What's going to be more expensive: Adding NAT buster support into many apps, or using IPv6 (many apps are already IPv6-aware)?
Well, except those guys designing protocols by copying FTP, most client applications actually don't have a problem running with NAT.
Please note that many DSL and cable ISPs provide their customers with cheap "WLAN routers", who often really are plain NAT devices and so by today, you do have millions of people sitting behind NAT gateways and so NAT is a wide-spread "solution" in the industry.
NAT is in use at millions of sites, while the current worldwide amount of IPv6 traffic is merely something in the range of roughly less than a gigabit and about this well "tested" in real life.
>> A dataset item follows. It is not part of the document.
Formula	Symmetry	Functional	Theoretical maximum power conversion efficiency of a 0.5 μm thick solar cell from direct absorption [%]
KCr5O8	C2/m	ML-r2SCAN+U shifted to the HSE06 gap	0.0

So if your router does run IPv6, it's not sure that this router will be able to run IPv6 reliably once IPv6 is widely deployed.
At the APNIC 26 conference last month, NTT presented some ballpack numbers for how many people can be comfortably put behind NAT. They're not encouraging. Basically, the common "Web 2.0"-type apps open a lot of background connections, which chews through your ephemeral port space quickly, limiting the number of people that can be NATted. Google echoed those claims loud and clear: "AJAX applications break behind excessive NAT."
Also, consider that by 2012 we'll have run out of public IPv4 addresses. But only 25% of Earth's population will be online. Do you propose to put another 3.5 billion people behind NAT? I'm pretty skeptical that NAT can handle that load.
While NAT will likely be needed in the short term to deal with IPv4 address exhaution, I'm highly skeptical of its long-term scalability.
Well, "Ajax applications will break under NAT", "tomorrow we'll run out of IPv4 addresses" and "the whole world wants to be online, so we do need more IP space" are very close to FUD.
And may I point out that a clear majority of those 3.5 billion people are much more in nead of clean, drinkable freshwater, food to eat and at least some kind of health care rather than the ability to watch sneezing pandas on youtube?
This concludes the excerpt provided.